Pacific Crest Trail – Snow Lakes to Mazama Village, Crater Lake National Park

Thursday, July 21. Snow Lakes Camp, Mile 1796 (6693′) to Mazama Village, ~ Mile 1821 (6021′). 25 miles.

This day didn’t turn out quite the way we thought it would. Read on to see why.

The plan was to load up on water at Honeymoon Creek and haul as much water as we could as far as we could and set up a dry camp somewhere about 10 miles from Mazama Village. That would give us a nice 10 mile day to finish up. We didn’t realize how much motivation we would feel as we started out on the trail at 5:30am.

There were so many tents around the other Snow Lake and near the intersection of the Snow Lake Trail and the PCT. We turned the corner to head up the 800 foot climb ahead of us. We’d get up and over this section, then find the creek to hopefully get to camp early in the day to beat the heat.

We also knew we were headed for “Devil’s Peak”. We didn’t quite know what that meant but we were pretty sure we could handle it. A long traverse lead us to a wonderful notch after we passed below Lucifer and around Devil’s Peak. Then? Snow! We couldn’t believe that there was any snow left in the area. There was even a bit on the trail we hiked through. Not enough to lose the trail or anything but an indication of how shaded and cool this side of Devil’s Peak would be.
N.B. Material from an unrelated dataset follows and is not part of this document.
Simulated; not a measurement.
{"material": "amorphous SiO₂/largely crystalline HfO₂ with an oxide layer of Ac", "family": "dipole layers between amorphous silica and largely crystalline hafnia", "design": {"dopant": "Ac", "codopant": null, "share": 50}, "added_cations_1e14_per_cm2": {"Ac": 7.26}, "method": "Learned potentials made this structure. NEP89 quenched the two films, and PET-MAD relaxed them, and then, with every mass set to 25 u, melted the middle of the stack at 5000 K, held it at 3200 K for 4.5 ps, cooled it to 1400 K in 9 ps and then to 100 K, and relaxed it. r²SCAN at 500 eV (PAW, Γ point, dipole correction) then relaxed it for up to 12 steps, towards 0.12 eV/Å. Atoms tagged 0 stayed where the potentials put them, and those tagged 2 moved as one body. The undoped stacks' and crystalline oxides' values were calculated beforehand in the DFT code, with the same PAW files. A threshold shift is the vacuum step of a blank, which is the same stack with a layer of HfO₂, less this stack's.", "check_against_measurements": "This method missed its check: for six elements, differences between mean shifts were 0.32 V off, where 0.25 was allowed and predicting no change gives 0.44. That supports a large change's direction, and not its size. The other quantities are unchecked. No measured shift was compared for Ac.", "limits": "There is no silicon channel, gate metal or fixed charge, and the layer was put at the interface by hand. The potentials have no explicit long-range electrostatics. PET-MAD's energies favour large dipoles more than r²SCAN's do, so it probably exaggerates differences between layers. The slab's free faces can set its gap. The melt's height is fixed by an assumed volume for each oxide, which the added thickness mostly repeats.", "note": "This is one small glass. Its step scatters from glass to glass by 0.6 to 1.2 V, depending on the layer, so only the mean of many is a prediction. A state's shares are as the DFT code divides it among the atoms, and another division would give other shares.", "zero_of_the_shifts": "The blank only adds HfO₂ to HfO₂, which should shift nothing, yet its vacuum step lies 0.26 ± 0.05 V from that of the stack with no layer, for an unknown cause. So the zero of these shifts is unsure by about that much, and those from the blank were mostly more negative than the measured ones.", "threshold_shift_of_all_cells_V": {"mean": -0.705, "standard_error": 0.076, "cells": 128, "mean_from_the_stack_with_no_layer": -0.44}, "r2SCAN": {"vacuum_step_hafnia_less_silica_eV": 0.709, "slab_gap_eV": 3.262, "highest_filled_state_shares": {"Si": 0.0, "O": 0.93, "Hf": 0.05, "Ac": 0.02}, "lowest_empty_state_shares": {"Si": 0.3, "O": 0.69, "Hf": 0.0, "Ac": 0.01}, "threshold_shift_V": -2.335, "largest_force_left_eV_per_angstrom": 0.08, "dopants": {"Ac": {"effective_coordination_number": 5.92, "oxygen_bond_angstrom": 2.524, "share_of_its_oxygens_on_Si": 0.31, "share_of_its_oxygens_on_Hf": 0.8}}, "Si_O_Si_bridges": 43, "oxygens_on_one_Si": 10, "O_O_bonds": 0}, "structure_from_the_learned_potentials": {"cell_angstrom": [10.5, 10.5, 30.0], "elements": "Si Si O O Si O O Si O Si Si Si O O O O Si Si O O O O Si O O O O O Si O Si O O O O O Si O Si O Si O O O O O O O O O Si O Si Si Si Si O Si O O O O O Si Si O O O O O O Si O O O O O O Hf O O O O O Hf O O Hf O Hf O O Hf O O O Hf Hf O Hf Hf O O Hf O O O O Hf Hf O Hf Hf Hf O O O O Hf O O O O O O O Hf O Hf Hf O O Hf O O O O Hf Hf Hf O Hf O O Ac Ac O O O Ac O O O Ac O Ac Ac Ac O O O Ac O O", "tags": "10011110111001011101001010100101101010011100011111101000111000010011101011221221211222222111112112122221121222212121111222111111212221212121112211111111111111111111", "positions_angstrom": [[9.125, 3.519, 11.997], [10.06, 7.42, 6.319], [2.42, 7.739, 7.457], [5.034, 9.454, 9.922], [1.647, 5.337, 15.179], [0.807, 3.333, 9.642], [6.552, 5.16, 10.483], [6.4, 3.985, 6.865], [6.71, 0.482, 11.13], [3.215, 3.927, 13.105], [7.508, 10.417, 15.337], [7.18, 6.887, 6.012], [9.618, 8.591, 7.37], [5.066, 1.154, 13.103], [2.889, 2.609, 8.381], [0.956, 9.296, 9.928], [1.194, 2.554, 11.021], [7.843, 4.633, 9.611], [6.654, 5.325, 5.922], [10.376, 2.405, 11.95], [2.307, 5.9, 5.661], [6.117, 7.909, 5.282], [5.058, 5.252, 11.04], [0.992, 3.598, 6.855], [4.13, 4.455, 9.995], [8.722, 7.001, 5.453], [9.071, 7.433, 11.827], [6.251, 1.048, 8.429], [8.091, 9.01, 7.735], [9.945, 4.957, 11.955], [3.432, 8.661, 8.307], [1.823, 1.063, 10.629], [7.8, 1.47, 15.652], [0.709, 1.144, 8.303], [8.38, 3.39, 10.522], [4.889, 4.062, 7.435], [9.804, 6.294, 11.013], [2.571, 5.163, 8.136], [4.986, 8.916, 5.907], [3.235, 7.852, 9.74], [1.569, 0.159, 9.262], [2.685, 6.45, 15.752], [0.806, 8.001, 5.415], [0.138, 6.085, 7.08], [6.625, 2.439, 6.284], [2.316, 5.147, 13.641], [4.659, 4.56, 12.502], [2.837, 8.684, 11.819], [1.668, 3.941, 16.05], [8.999, 5.798, 9.668], [4.417, 8.438, 11.108], [2.778, 10.134, 8.3], [1.795, 8.108, 10.632], [1.266, 2.675, 8.19], [3.678, 4.028, 8.501], [6.469, 0.862, 6.804], [4.804, 6.844, 11.376], [6.08, 0.055, 12.59], [0.893, 6.808, 10.77], [7.447, 4.266, 8.064], [7.717, 10.283, 6.748], [4.834, 8.659, 7.513], [3.55, 8.438, 5.22], [6.409, 10.411, 9.648], [1.484, 5.181, 6.91], [7.299, 7.582, 7.498], [2.407, 3.135, 11.93], [7.674, 9.478, 9.23], [8.186, 3.417, 13.272], [5.354, 0.035, 5.879], [8.742, 9.401, 15.65], [2.321, 7.546, 5.842], [10.288, 0.877, 16.996], [2.646, 0.916, 21.018], [3.692, 4.407, 24.729], [6.137, 7.901, 24.776], [10.301, 4.328, 21.004], [6.457, 6.149, 22.964], [7.574, 0.901, 23.244], [2.579, 8.52, 20.207], [3.736, 6.146, 22.768], [0.409, 3.235, 18.671], [5.729, 6.103, 18.458], [8.991, 9.649, 22.767], [7.574, 4.4, 23.25], [8.945, 7.901, 24.725], [3.691, 0.902, 24.719], [2.325, 7.898, 23.246], [6.132, 0.897, 24.769], [4.024, 6.128, 17.417], [7.798, 0.992, 21.096], [4.479, 4.441, 16.44], [8.926, 9.796, 20.609], [0.361, 6.489, 19.945], [8.938, 0.903, 24.721], [0.006, 9.243, 19.512], [4.056, 10.007, 16.67], [10.239, 6.149, 24.353], [10.24, 1.048, 20.637], [2.325, 4.4, 23.25], [4.99, 9.647, 24.348], [6.456, 2.651, 22.962], [1.211, 9.65, 22.966], [9.133, 2.677, 20.675], [2.104, 9.288, 17.394], [6.136, 4.396, 24.78], [3.089, 2.68, 18.681], [8.984, 2.654, 22.768], [4.988, 6.148, 24.356], [2.322, 0.901, 23.249], [3.735, 2.657, 22.77], [1.224, 7.88, 18.736], [7.577, 7.899, 23.25], [4.03, 2.665, 20.622], [1.206, 6.148, 22.959], [5.165, 1.004, 20.731], [7.734, 9.63, 19.003], [8.173, 7.884, 21.1], [1.314, 4.665, 19.702], [8.943, 4.407, 24.726], [3.738, 9.647, 22.764], [1.205, 2.65, 22.959], [2.474, 0.952, 16.089], [8.408, 5.936, 18.787], [4.442, 10.043, 18.689], [5.512, 3.398, 19.558], [3.296, 2.779, 16.655], [4.912, 1.562, 16.577], [10.238, 9.648, 24.355], [6.967, 4.509, 18.728], [0.887, 7.897, 24.776], [0.881, 0.901, 24.778], [4.987, 2.65, 24.355], [7.727, 4.459, 20.968], [0.886, 4.397, 24.776], [2.632, 4.158, 21.056], [3.694, 7.9, 24.718], [3.917, 9.906, 20.665], [10.236, 2.65, 24.353], [9.035, 6.063, 20.704], [7.316, 4.103, 16.769], [0.352, 9.647, 16.207], [6.461, 9.648, 22.956], [8.984, 6.151, 22.768], [1.275, 0.888, 18.929], [6.468, 1.086, 18.641], [3.874, 9.473, 14.734], [5.315, 9.07, 12.364], [7.203, 10.205, 13.717], [2.59, 0.482, 13.598], [2.397, 6.037, 18.534], [3.568, 2.917, 14.295], [0.766, 9.506, 14.312], [9.612, 3.144, 16.616], [10.37, 7.911, 17.11], [9.204, 7.364, 14.157], [4.79, 7.378, 14.344], [7.399, 7.808, 17.487], [7.017, 7.003, 14.974], [6.296, 9.895, 16.296], [0.082, 5.648, 15.053], [6.232, 3.108, 14.796], [4.696, 7.888, 16.738], [8.26, 2.784, 18.84]]}, "structure_after_r2SCAN": {"cell_angstrom": [10.5, 10.5, 30.0], "elements": "Si Si O O Si O O Si O Si Si Si O O O O Si Si O O O O Si O O O O O Si O Si O O O O O Si O Si O Si O O O O O O O O O Si O Si Si Si Si O Si O O O O O Si Si O O O O O O Si O O O O O O Hf O O O O O Hf O O Hf O Hf O O Hf O O O Hf Hf O Hf Hf O O Hf O O O O Hf Hf O Hf Hf Hf O O O O Hf O O O O O O O Hf O Hf Hf O O Hf O O O O Hf Hf Hf O Hf O O Ac Ac O O O Ac O O O Ac O Ac Ac Ac O O O Ac O O", "tags": "10011110111001011101001010100101101010011100011111101000111000010011101011221221211222222111112112122221121222212121111222111111212221212121112211111111111111111111", "positions_angstrom": [[9.148, 3.571, 11.968], [10.06, 7.42, 6.319], [2.42, 7.739, 7.457], [5.026, 9.473, 9.884], [1.669, 5.419, 15.124], [0.809, 3.358, 9.612], [6.605, 5.189, 10.469], [6.4, 3.985, 6.865], [6.734, 0.496, 11.113], [3.24, 3.991, 13.058], [7.55, 10.486, 15.306], [7.18, 6.887, 6.012], [9.618, 8.591, 7.37], [5.085, 1.195, 13.055], [2.889, 2.609, 8.381], [0.984, 9.29, 9.919], [1.218, 2.609, 11.006], [7.884, 4.649, 9.598], [6.654, 5.325, 5.922], [10.421, 2.483, 11.952], [2.307, 5.9, 5.661], [6.117, 7.909, 5.282], [5.105, 5.281, 11.012], [0.992, 3.598, 6.855], [4.184, 4.484, 9.954], [8.722, 7.001, 5.453], [9.166, 7.57, 11.644], [6.251, 1.048, 8.429], [8.091, 9.01, 7.735], [9.909, 5.038, 11.906], [3.432, 8.661, 8.307], [1.818, 1.1, 10.614], [7.853, 1.535, 15.609], [0.709, 1.144, 8.303], [8.44, 3.401, 10.471], [4.889, 4.062, 7.435], [9.835, 6.344, 10.924], [2.571, 5.163, 8.136], [4.986, 8.916, 5.907], [3.255, 7.841, 9.708], [1.574, 0.168, 9.277], [2.712, 6.506, 15.724], [0.806, 8.001, 5.415], [0.138, 6.085, 7.08], [6.625, 2.439, 6.284], [2.369, 5.235, 13.578], [4.696, 4.607, 12.462], [2.86, 8.666, 11.794], [1.682, 4.002, 15.962], [9.034, 5.812, 9.582], [4.446, 8.462, 11.101], [2.778, 10.134, 8.3], [1.826, 8.09, 10.614], [1.266, 2.675, 8.19], [3.678, 4.028, 8.501], [6.469, 0.862, 6.804], [4.858, 6.874, 11.293], [6.097, 0.085, 12.588], [0.954, 6.766, 10.668], [7.447, 4.266, 8.064], [7.717, 10.283, 6.748], [4.834, 8.659, 7.513], [3.55, 8.438, 5.22], [6.41, 10.416, 9.658], [1.484, 5.181, 6.91], [7.299, 7.582, 7.498], [2.454, 3.229, 11.838], [7.668, 9.479, 9.214], [8.194, 3.441, 13.21], [5.354, 0.035, 5.879], [8.787, 9.474, 15.606], [2.321, 7.546, 5.842], [10.394, 0.937, 16.928], [2.785, 1.015, 20.964], [3.857, 4.525, 24.662], [6.302, 8.019, 24.709], [10.422, 4.446, 21.0], [6.622, 6.267, 22.897], [7.739, 1.02, 23.177], [2.703, 8.613, 20.175], [3.901, 6.264, 22.701], [0.445, 3.29, 18.716], [5.79, 6.165, 18.428], [9.156, 9.767, 22.7], [7.739, 4.518, 23.183], [9.11, 8.02, 24.658], [3.856, 1.02, 24.652], [2.49, 8.017, 23.179], [6.297, 1.015, 24.702], [4.1, 6.185, 17.391], [7.932, 1.116, 21.038], [4.509, 4.529, 16.336], [9.033, 9.904, 20.536], [0.469, 6.561, 19.891], [9.104, 1.022, 24.654], [0.139, 9.302, 19.52], [4.122, 10.068, 16.602], [10.404, 6.267, 24.286], [10.361, 1.13, 20.574], [2.49, 4.519, 23.183], [5.155, 9.765, 24.281], [6.621, 2.77, 22.895], [1.376, 9.768, 22.899], [9.293, 2.776, 20.588], [2.161, 9.335, 17.322], [6.301, 4.514, 24.713], [3.144, 2.827, 18.62], [9.149, 2.773, 22.701], [5.153, 6.266, 24.289], [2.487, 1.019, 23.182], [3.9, 2.775, 22.703], [1.324, 7.955, 18.706], [7.742, 8.017, 23.183], [4.121, 2.752, 20.559], [1.371, 6.267, 22.892], [5.285, 1.095, 20.662], [7.882, 9.74, 18.917], [8.27, 7.994, 21.052], [1.418, 4.734, 19.673], [9.108, 4.525, 24.659], [3.903, 9.765, 22.697], [1.37, 2.768, 22.892], [2.557, 1.013, 16.036], [8.506, 6.028, 18.739], [4.462, 10.179, 18.614], [5.595, 3.483, 19.509], [3.337, 2.859, 16.59], [4.971, 1.671, 16.492], [10.403, 9.767, 24.288], [7.056, 4.607, 18.733], [1.052, 8.015, 24.709], [1.046, 1.019, 24.71], [5.152, 2.768, 24.288], [7.852, 4.567, 20.926], [1.051, 4.515, 24.709], [2.768, 4.278, 21.014], [3.86, 8.018, 24.651], [4.058, 9.994, 20.6], [10.401, 2.768, 24.286], [9.151, 6.175, 20.636], [7.342, 4.165, 16.772], [0.388, 9.676, 16.181], [6.626, 9.766, 22.889], [9.15, 6.27, 22.7], [1.416, 0.935, 18.865], [6.564, 1.185, 18.55], [3.934, 9.514, 14.667], [5.35, 9.099, 12.319], [7.245, 10.247, 13.681], [2.614, 0.536, 13.596], [2.491, 6.104, 18.508], [3.563, 2.968, 14.23], [0.777, 9.504, 14.271], [9.653, 3.227, 16.612], [10.406, 7.975, 17.123], [9.252, 7.514, 14.037], [4.794, 7.364, 14.318], [7.474, 7.869, 17.407], [7.051, 7.058, 14.897], [6.34, 9.961, 16.26], [0.121, 5.768, 14.945], [6.253, 3.203, 14.795], [4.732, 7.946, 16.708], [8.336, 2.887, 18.804]]}, "run_times": ["melt and quench of 2 cells with the learned potential PET-MAD, 64 runs (164 atoms): 2,915 to 5,634 s each on 4 vCPUs (AMD EPYC, Intel Xeon).", "r²SCAN relaxation, 128 runs (164 atoms): 361 to 2,056 s each on 16 vCPUs (AMD EPYC, Intel Xeon).", "HSE06 single point, 4 runs (164 atoms): 862 to 1,192 s each on 16 vCPUs (AMD EPYC)."]}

As we switch-backed down the north slopes of Devil’s Peak, we found many fresh-flowing streams of cold, clear water. We started thinking a bit differently about our day because we wanted to take advantage of this cold water.

We also got pretty excited when we arrived at the 1800 Mile marker.

There were a couple “monuments” that hikers had created based on their GPS hiking apps. We took a screenshot of our GPS app too.

Our hiking plan for the day was to be revised. We got as much of this wonderful water as we could, and made our decision to just go for it! We thought that we had a pretty good chance to get to Mazama Village this very evening. The elevation gain and loss was not that daunting but we couldn’t just pour it on through the heat of the day. In that case, we would find a shady spot to rest for an hour or three, and then see if we could get to where our car was parked and where there was, mmmmm, restaurant food!

Edge of “The Oregon Desert”

The terrain was pretty hot but we found some trees to hide behind in the “Oregon Desert”. At least that’s what it’s called on the USGS map. We blew up our inflatable pads the hung out next to the trail. While we were there, a bunch of PCT’ers came by and greeted us. We did get a little snoozing done during the two hours we were there.

Around 3:30pm, we repacked and moved on to do the last 11+ miles. Surprising, how fast we did the last couple miles of trail! We reached Highway 62 just about 7pm, and were to our car at 7:30 – plenty of time to have a burger and find a place to camp. In the Annie Springs Restaurant, we were joined by Pa’at and Wonder (John, 71, and Florence, 69) who were also doing the trail. These were the oldest people besides us we’d ever run into on the trail. They were great, and we loved chatting with them over dinner.

When we were done, we wished them well as they were going to continue north. We tiredly climbed in our car and headed back over to Broken Arrow campground to set up camp. It was dark when we arrived and it seemed everywhere there were millions of bugs! When we got to setting up our tent, we realized they were only gnats and not the biting kind. Finally, around 10pm, we slipped into our sleeping bags and fell asleep. We had really done a good job of covering over 25 miles on our last full day of hiking. We just had a day hike ahead of us tomorrow to actually finish all the Oregon and California sections of the PCT!